Lines 1-11 Summary

Get out the microscope, because we’re going through this poem line-by-line.

Lines 1-5

It little profits that an idle king,
By this still hearth, among these barren crags,
Match'd with an aged wife, I mete and dole
Unequal laws unto a savage race,
That hoard, and sleep, and feed, and know not me.
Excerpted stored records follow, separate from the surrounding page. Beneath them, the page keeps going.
DFT results

A two-dimensional (2D) nanosheet of trigonal SnSSe (P3m1) (1 layer) was studied in r2SCAN+rVV10 (remark: doubtful), where its ionization energy equals 6.6 eV. The (0001) surface plane of trigonal Sc₂O₃ (P3̄m1) (5.5 Å film) was studied in HSE06 hybrid DFT, where its theoretical direct band gap equals 5.725 eV. When bulk Sc2O3 (Ia-3) is measured, the band gap is 5.7 eV.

{"formula": "InGaZnO4 in a low-density amorphous state at 5.53 g/cm³", "case": "Ga atom (bonded to 4 O; 2.61 Å from the defect) at an O vacancy (charge +2; the missing O was bonded to 1 In, 1 Ga and 1 Zn; nearest metals Ga at 2.0 Å, Zn at 2.1 Å, In at 2.3 Å, Ga at 2.6 Å and Ga at 3.3 Å)", "xc": "r2SCAN meta-GGA", "remark": "such values missed their lab check; a learned potential made the glass; includes a lasting rearrangement of the glass", "⁷¹Ga quadrupole coupling C_Q (eQV_zz/h) [MHz]": 15.5, "asymmetry parameter η of the electric field gradient tensor": 0.84}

First-principles data

SnONH (Pnma) was studied in HSE06+D3, where its computed band gap equals 3.6 eV.
Within HSE, Mg2ZnV2O8 (P21) is found to have a computed band gap of 5.2 eV.
As measured, PdPS (Pbcn) has a band gap of 1.4 eV (single crystal, 300 to 450 K, thermal gap, twice the activation energy, resistivity vs temperature). Within r²SCAN+rVV10, palladium phosphide sulfide (Pbcn) is found to have a computed band gap of 1.0 eV.
Cu2InAlSeS3 (P1) was studied in r²SCAN+rVV10, where its computed band gap equals 1.0 eV.
ZnSb₂ (P2₁/c) was studied in r²SCAN, where its computed band gap equals 0.6 eV.
Within DD-r²SCANH with spin-orbit coupling, Li₂InAlSi₂ (I4̄2d) is found to have a computed band gap of 0.6 eV.
When BAs (cubic (zinc blende), F-43m) is measured, the band gap is 1.82 eV (single crystal, 300 K, UV-visible absorption). wurtzite BAs (P63mc) was studied in an optimally tuned hybrid with spin-orbit coupling, where its computed band gap equals 1.8 eV.
MgHg₂ZnSe₄ (I4̄2m) was studied in r²SCAN+rVV10, where its computed band gap equals 0.7 eV.
Within HSE, VSbO4 (P21/m) is found to have a computed band gap of 3.1 eV.
magnesium diselenite (Pbcn) was studied in HSE, where its computed band gap equals 4.4 eV.
BiAuP₂S₆ (R3) was studied in G0W0 with spin-orbit coupling, where its computed band gap equals 2.4 eV.
Li2Ni19Si6O32 (R3m) was studied in HSE, where its computed band gap equals 3.9 eV.
Within HSE, Ca₂Bi₂TiTa₂O₁₂ (P1) is found to have a computed band gap of 3.9 eV.
Within HSE, MnGe₇O₁₆ (Immm) is found to have a computed band gap of 3.3 eV.
Within HSE, Sc15Sb17S48 (P1) is found to have a computed band gap of 2.0 eV.
Within r²SCANh, Ni₅MnTi₂O₁₂ (P1) is found to have a computed band gap of 2.0 eV.
CsRbCdSiSe₄ (I222) was studied in HSE, where its computed band gap equals 3.3 eV.
Within HSE, MgGa₂SnAs₄ (I4̄) is found to have a computed band gap of 1.0 eV.
CdGeTe₂ (Pnma) was studied in HSE, where its computed band gap equals 1.8 eV.
Within HSE, SrGa₂N₂ (R3̄m) is found to have a computed band gap of 1.8 eV.
Within G0W0 with spin-orbit coupling, HfNbONS₂ (P2₁) is found to have a computed band gap of 2.4 eV.
Cr3CN2 (P-6m2) was studied in r²SCAN, where its computed band gap equals 0.0 eV.
AgAuSiSe₃ (Cc) was studied in HSE, where its computed band gap equals 2.3 eV.
Tl2Pb2O3 (P21/c) was studied in r²SCAN, where its computed band gap equals 0.7 eV.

  • The poem begins by telling us that a king gains nothing from just sitting around by the fire with his wife and making laws for people who don't even know him.
  • The speaker at first seems at to be some kind of observer or impersonal figure who knows a lot about how to be a king, but in line 3 we learn that the king himself, Ulysses, is speaking.
  • The phrase "it little profits" is another way of saying, "it is useless" or "it isn't beneficial."
  • "Mete" means "to allot" or "measure out." Here it refers to the king's allotment of rewards and punishments to his subjects.
  • "Unequal" doesn't mean that the rewards and punishments are unjust or unfair, but rather variable.
  • "Match'd" doesn't refer to a tennis match or other sporting event; it means something like "paired" or "partnered with."
  • Ulysses' subjects are presented to us as a large group of drones who do nothing but eat and sleep.

Lines 6-11

I cannot rest from travel: I will drink
Life to the lees: all times I have enjoyed
Greatly, have suffered greatly, both with those
That loved me, and alone; on shore, and when
Through scudding drifts the rainy Hyades
Vexed the dim sea:

  • After his moralistic opening, Ulysses tells us more about why sitting around doling out rewards and punishments bores him.
  • We learn that he is a restless spirit who doesn't want to take a break from roaming the ocean in search of adventure. He will not let life pass him by.
  • The word "lees" originally referred to the sediment accumulated at the bottom of a bottle of wine; to "drink life to the lees" means to drink to the very last drop. Nowadays we might say something like "live life to the fullest."
  • Ulysses tells us that he has had a lot of good times and a lot of bad times, sometimes with his best friends, and sometimes alone, both on dry land and while sailing through potentially destructive storms.
  • "Scudding drifts" are pounding showers of rain that one might encounter at sea during a storm or while crab fishing off the coast of Alaska.
  • The "Hyades" are a group of stars in the constellation Taurus often associated with rain; their rising in the sky generally coincides with the rainy season. Here they are presented as agitators of the ocean.